### REQUIRED ACTION:
What is the number of lines in the listing below that contain the string "held"? Give that number only.

### RECORDS FOR PROCESSING:
###

Relaxed structures: InBiTe2

In InBiTe2, every Bi atom was replaced by Y or La. Each began in the structure of InBiTe2, and the atoms and the lattice relaxed within its symmetry.

InBiTe2 (R3m), relaxed in vdW-DF2 (SIESTA):
{"group": "R3m", "cell": {"a": 4.703, "c": 25.944}, "sites": [["Bi", "3a", 0, 0, 0.0001], ["In", "3a", 0, 0, 0.8255], ["Te", "3a", 0, 0, 0.4094], ["Te", "3a", 0, 0, 0.597]]}

InYTe2 (R3m), relaxed in PBEsol (our DFT code):
{"group": "R3m", "cell": {"a": 4.282, "c": 24.471}, "sites": [["In", "3a", 0, 0, 0.8321], ["Te", "3a", 0, 0, 0.4066], ["Te", "3a", 0, 0, 0.593], ["Y", "3a", 0, 0, 0.0001]]}

InYTe2 (R3m), relaxed in HSE06 (our DFT code):
{"group": "R3m", "cell": {"a": 4.386, "c": 24.861}, "sites": [["In", "3a", 0, 0, 0.1683], ["Te", "3a", 0, 0, 0.4045], ["Te", "3a", 0, 0, 0.5954], ["Y", "3a", 0, 0, 0.9998]]}

InYTe2 (R3m), relaxed in vdW-DF2 (SIESTA):
{"group": "R3m", "cell": {"a": 4.555, "c": 25.875}, "sites": [["In", "3a", 0, 0, 0.8316], ["Te", "3a", 0, 0, 0.402], ["Te", "3a", 0, 0, 0.598], ["Y", "3a", 0, 0, 0.0002]]}

InLaTe2 (R3m), relaxed in vdW-DF2 (SIESTA):
{"group": "R3m", "cell": {"a": 4.786, "c": 25.901}, "sites": [["In", "3a", 0, 0, 0.8295], ["La", "3a", 0, 0, 0.0002], ["Te", "3a", 0, 0, 0.4064], ["Te", "3a", 0, 0, 0.5959]]}

InYTe2 (R3m), held on the lattice of InBiTe2, relaxed in r2SCAN (our DFT code):
{"group": "R3m", "cell": {"a": 4.459, "c": 24.775}, "sites": [["In", "3a", 0, 0, 0.8311], ["Te", "3a", 0, 0, 0.4045], ["Te", "3a", 0, 0, 0.5962], ["Y", "3a", 0, 0, 0.0001]]}

InYTe2 (R3m), held on the lattice of InBiTe2, relaxed in PBEsol (our DFT code):
{"group": "R3m", "cell": {"a": 4.375, "c": 23.9}, "sites": [["In", "3a", 0, 0, 0.8318], ["Te", "3a", 0, 0, 0.4064], ["Te", "3a", 0, 0, 0.5937], ["Y", "3a", 0, 0, 0]]}

InYTe2 (R3m), held on the lattice of InBiTe2, relaxed in HSE06 (our DFT code):
{"group": "R3m", "cell": {"a": 4.446, "c": 24.658}, "sites": [["In", "3a", 0, 0, 0.1687], ["Te", "3a", 0, 0, 0.4038], ["Te", "3a", 0, 0, 0.5957], ["Y", "3a", 0, 0, 0.9998]]}

InYTe2 (R3m), held on the lattice of InBiTe2, relaxed in vdW-DF2 (SIESTA):
{"group": "R3m", "cell": {"a": 4.705, "c": 25.92}, "sites": [["In", "3a", 0, 0, 0.8305], ["Te", "3a", 0, 0, 0.4009], ["Te", "3a", 0, 0, 0.6003], ["Y", "3a", 0, 0, 0.0003]]}

Relaxed point defects in CuCd2GaTe4 (I-4)

Each is one defect in a periodic cell, named by the atoms that it adds and removes. Nearby atoms may have rearranged, and its site needn't be the most stable one. Unless it was free, the lattice is the bulk crystal's, which may come from another functional.

One Cu vacancy (Cd16Cu7Ga8Te32), relaxed in r2SCAN+rVV10:
63
Lattice="-12.5698 0 0 0 -12.5698 0 18.8547 18.8547 12.3562" pbc="T T T"
Cu -12.57 -6.285 -0.001
Cu -6.285 -6.285 0
Cu -6.285 0 0.001
Cd -9.471 -9.479 0.063
Cd -3.098 -3.09 0.063
Te -1.254 -1.502 1.436
Te 1.254 1.502 1.436
Te -7.661 -7.849 1.499
Te -1.385 -7.835 1.507
Te -4.909 -4.721 1.499
Te 1.385 -4.734 1.507
Te -7.691 -1.54 1.502
Te -4.879 1.54 1.502
Cd -3.066 -0.053 3.025
Cd 3.066 0.053 3.025
Cd -3.156 -6.291 3.078
Cd 3.156 -6.278 3.078
Ga -6.293 -3.122 3.084
Ga -0.049 -3.136 3.069
Ga -6.277 3.122 3.084
Ga 0.049 3.136 3.069
Te 1.592 -1.77 4.65
Te -1.592 1.77 4.65
Te -1.611 -4.534 4.677
Te 4.698 -4.517 4.677
Te -4.676 -1.746 4.655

###

### RESPONSE TO THIS TASK:
4